With his parliamentary majority now secure, most observers believe that President Recep Tayyip Erdoğan will continue to consolidate his power. We should expect press freedoms—already quite tenuous in Turkey—to continue to erode, while Erdogan will likely continue his push, which began after the June elections, to jail opposition figures associated with the largely Kurdish HDP (The Peoples’ Democratic Party).
The trend toward dictatorial rule in Turkey has been in motion for over a decade, starting when Erdogan took over as Turkey’s prime minister in 2003. The reason this should concern American policymakers has less to do with the increasingly odious character of Turkey’s domestic affairs, as it has to do with the implications for Turkey’s foreign policy, which has gone far astray from one which aimed, in the words of current prime minister (and former foreign minister) Davutoglu, to have “zero problems.”

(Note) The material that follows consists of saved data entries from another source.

Simulation summary

V2Pd3Sb4 (space group P6_3/mmc) / PBE / total magnetic moment per atom 0.1 μB per atom
AlMn3Ir4 (space group Im-3m) / PBEsol / total magnetic moment per atom 1.5 μB per atom
LaSbFe2O6 (space group R3) / PBEsol / total magnetic moment per atom 0.6 μB per atom
NiCo2Fe (space group P-6m2) / PBEsol / total magnetic moment per atom 1.5 μB per atom
Gd3K2CsF12 (space group Cm) / PBE+U / total magnetic moment per atom 1.2 μB per atom
MnN2O6 (space group Pa-3), uniaxial strain ∥ [111]: +2% / PBEsol / total magnetic moment per atom 0.6 μB per atom
cobalt aluminide (space group R-3m) / RPBE / total magnetic moment per atom 0.4 μB per atom
vanadium dioxide (space group I4_1/amd) / revPBE / total magnetic moment per atom 0.3 μB per atom
Sn3NiNaO8 (space group Cm) / PBE+U / total magnetic moment per atom 0.1 μB per atom
Ni3Co3Fe2 (space group P-4m2), biaxially strained by -1% in the (001) plane / LDA / total magnetic moment per atom 1.4 μB per atom
RuVBa2O6 (space group P4/mmm), +2.4% shear deformation between [100] and [001] / LDA (remark: doubtful) / total magnetic moment per atom 0.1 μB per atom
Mn3SSe2 (space group C2/m), biaxially strained by +4.5% in the (010) plane / LDA / total magnetic moment per atom 0.0 μB per atom
CoWTa (space group P3m1), lattice parameters set to TaWMo values / PBEsol / total magnetic moment per atom 0.3 μB per atom
Co2Ni2Cu (space group R-3m), -3% biaxial strain in the (0001) plane / PBEsol / total magnetic moment per atom 0.9 μB per atom
AgMo2Te4 (space group Fd-3m), lattice parameters set to Cr2AgTe4 values / PBEsol / total magnetic moment per atom 0.5 μB per atom
ordered CoNiSn0.5Ge0.5 (space group P3m1) / PBEsol / total magnetic moment per atom 0.0 μB per atom
Co2RhFe3 (space group Pmma) / LDA / total magnetic moment per atom 2.2 μB per atom
BiMn2I (space group P3m1) / PBEsol / total magnetic moment per atom 0.0 μB per atom
Al2CoIr (space group P4/mmm), uniaxial strain ∥ [001]: +3.6% / PBEsol / total magnetic moment per atom 0.1 μB per atom
Mo3TaS5Se3 (space group P3m1), (0001) biaxial strain, ε_∥ = +3%, ε_⊥ = 0 / rev-vdW-DF2 / total magnetic moment per atom 0.0 μB per atom
TiFe2BaO6 (space group R3) / SCAN / total magnetic moment per atom 0.0 μB per atom
CoFe2MnB2 (space group Cm), biaxially strained by +0.8% in the (001) plane / r2SCAN / total magnetic moment per atom 1.5 μB per atom
MnAg2Sn (space group Fm-3m), on the lattice of MnRh2Sn / r2SCAN+rVV10 / total magnetic moment per atom 1.0 μB per atom
OsTaBi2O8 (space group I-4) / PBE / total magnetic moment per atom 0.1 μB per atom
Co8TiNb2Ta (space group P3m1), uniaxial strain ∥ [0001]: +1.5% / r2SCAN (remark: doubtful) / total magnetic moment per atom 0.9 μB per atom
VPbO3 (space group P4mm) / LDA+U / total magnetic moment per atom 0.0 μB per atom
FeMnBr4, 2D sheet, uniaxial strain of +1% in the sheet plane, transverse to the shortest primitive vector / PBEsol / total magnetic moment per atom 1.5 μB per atom
chromium niobate (space group Cmmm) / PBEsol / total magnetic moment per atom 0.5 μB per atom
AlFe3Ge (space group Pm-3m) / LAK / total magnetic moment per atom 1.3 μB per atom
ordered Cd0.5Zn0.5Mn2O4 (space group F222) / LDA+U / total magnetic moment per atom 0.0 μB per atom
hcp cobalt (space group P6_3/mmc), biaxially strained by -3% in the (0001) plane / r2SCAN / total magnetic moment per atom 1.8 μB per atom [experiment: unstrained Co (hcp, P63/mmc): saturation moment per atom = 1.715 μB (0 K)]
pyrochlore Mn2Y2O7, magnetic ordering: ferromagnetic / PBE+U / total magnetic moment per atom 0.5 μB per atom [experiment: Mn2Y2O7 (Fd-3m): saturation moment per atom = 0.4818 μB (powder, 5 K, magnetization versus field)]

As it has been carried out latterly, Turkey has gone from espousing a seemingly benign foreign policy to one which has been aimed at subverting the fight against Sunni radical extremism. Some believe that Turkey was behind the horrific sarin gas attack in Ghouta, Syria, in August 2013, though this remains a matter of great public controversy. And only last week, The Washington Post reported that Turkey fired on the US-supported People’s Protection Units, the Kurdish forces leading the fight against ISIS on the ground.
Indeed, the NATO alliance can now be said to be working at cross-purposes, not only with itself but with the Russian anti-terror campaign as well. Given the facts on the ground, what would, in the unlikely event a competent US foreign policy emerged in the last months of the Obama administration, an appropriate and proportionate response to Turkey’s slide toward Sunni authoritarianism look like?
First, the Obama administration should strictly apply its own conventional arms transfer policy to Turkey. The 2014 conventional arms transfer policy—as laid out in Presidential Policy Directive 27—consists of a series of 13 policy guidelines which apply to US arms sales to foreign buyers.